## Aim of the task
According to the panel box text below, what do large feeder cables require to protect wire insulation from sharp conduit edges? Please answer in a few words.

## Reading passage
--------------------------------
Organizing a Panel Box
To create an orderly panel, plan where everything will go and then methodically execute that plan.
A neat, well-organized service panel or subpanel is easier and safer to work in; it will also be an easier panel in which to add circuits later on.
Labeling cables at outlets is important so that when it comes time to attach wires to devices, you’ll always know which switch controls which circuit. Labeling is equally important—perhaps more important—to identify the many cables converging on a panel box. Before you run each cable to the panel, use a permanent marker to write—right on the end of the Romex sheathing—which circuit the cable feeds: “Kitch A,” “Bath B,” “2d Flr Lights,” and so on.
Remove knockouts, insert connectors
Typically, most cables will approach and enter the panel from one direction—from above, if the panel is in the basement. Remove knockouts for the cables, starting with the largest cables, which take up more room and, being stiffer, are more difficult to muscle into place. Insert a cable connector (clamp) into each knockout you remove. Large feeder cables (#4AWG or larger) require insulated fittings (bushings) to protect wire insulation from sharp conduit edges. Most Romex cable, however, doesn’t require bushings—just appropriately sized cable connectors. Larger circuit cable (#10AWG and #8AWG) fits one per connector, but most household circuit cable (#12AWG or #14AWG) can fit two to a connector—but never more than two. (Cable connectors’ capacity is marked on the box or the instruction sheet.)
--------------------------------
## Data
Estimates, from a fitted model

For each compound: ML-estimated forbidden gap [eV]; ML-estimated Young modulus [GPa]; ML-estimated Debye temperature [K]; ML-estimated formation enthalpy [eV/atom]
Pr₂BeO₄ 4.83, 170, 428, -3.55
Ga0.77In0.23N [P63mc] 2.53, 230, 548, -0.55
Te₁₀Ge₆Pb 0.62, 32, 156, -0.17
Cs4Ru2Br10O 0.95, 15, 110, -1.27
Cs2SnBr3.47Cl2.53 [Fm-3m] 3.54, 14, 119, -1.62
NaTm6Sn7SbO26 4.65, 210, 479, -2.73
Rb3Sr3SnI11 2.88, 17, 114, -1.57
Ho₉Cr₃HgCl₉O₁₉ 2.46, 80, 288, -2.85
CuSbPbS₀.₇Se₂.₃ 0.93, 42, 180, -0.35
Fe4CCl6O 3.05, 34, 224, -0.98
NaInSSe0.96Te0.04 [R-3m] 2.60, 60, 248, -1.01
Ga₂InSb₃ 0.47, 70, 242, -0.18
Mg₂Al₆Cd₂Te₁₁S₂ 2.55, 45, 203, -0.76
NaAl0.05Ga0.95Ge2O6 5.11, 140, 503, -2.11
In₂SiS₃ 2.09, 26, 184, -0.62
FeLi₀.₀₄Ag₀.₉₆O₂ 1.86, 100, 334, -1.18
--------------------------------
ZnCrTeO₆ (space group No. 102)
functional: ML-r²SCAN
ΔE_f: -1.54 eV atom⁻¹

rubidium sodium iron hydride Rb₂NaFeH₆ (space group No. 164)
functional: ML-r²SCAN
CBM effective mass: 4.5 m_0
--------------------------------
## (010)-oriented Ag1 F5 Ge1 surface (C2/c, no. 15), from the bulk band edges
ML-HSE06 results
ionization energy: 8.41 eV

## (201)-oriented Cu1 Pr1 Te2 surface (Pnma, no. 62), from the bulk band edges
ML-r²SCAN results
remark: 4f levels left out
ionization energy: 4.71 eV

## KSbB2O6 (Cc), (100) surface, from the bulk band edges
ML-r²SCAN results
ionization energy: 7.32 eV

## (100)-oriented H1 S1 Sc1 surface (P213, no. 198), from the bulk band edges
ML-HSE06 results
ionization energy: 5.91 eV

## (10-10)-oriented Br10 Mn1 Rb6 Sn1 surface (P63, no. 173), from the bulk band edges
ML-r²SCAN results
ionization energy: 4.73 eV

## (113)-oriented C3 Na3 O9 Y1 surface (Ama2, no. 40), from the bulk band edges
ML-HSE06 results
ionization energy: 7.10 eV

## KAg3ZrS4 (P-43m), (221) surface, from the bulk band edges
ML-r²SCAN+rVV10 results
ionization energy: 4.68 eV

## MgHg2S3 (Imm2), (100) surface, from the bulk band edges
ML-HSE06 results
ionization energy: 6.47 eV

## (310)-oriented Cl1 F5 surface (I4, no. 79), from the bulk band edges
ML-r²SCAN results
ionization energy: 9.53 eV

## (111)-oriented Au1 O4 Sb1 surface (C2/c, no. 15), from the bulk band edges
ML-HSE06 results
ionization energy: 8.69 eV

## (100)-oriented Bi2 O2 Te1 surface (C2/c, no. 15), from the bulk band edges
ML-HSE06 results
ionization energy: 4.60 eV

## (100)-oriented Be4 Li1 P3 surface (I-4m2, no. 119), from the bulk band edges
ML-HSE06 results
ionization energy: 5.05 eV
--------------------------------
## Written reply
Insulated fittings (bushings).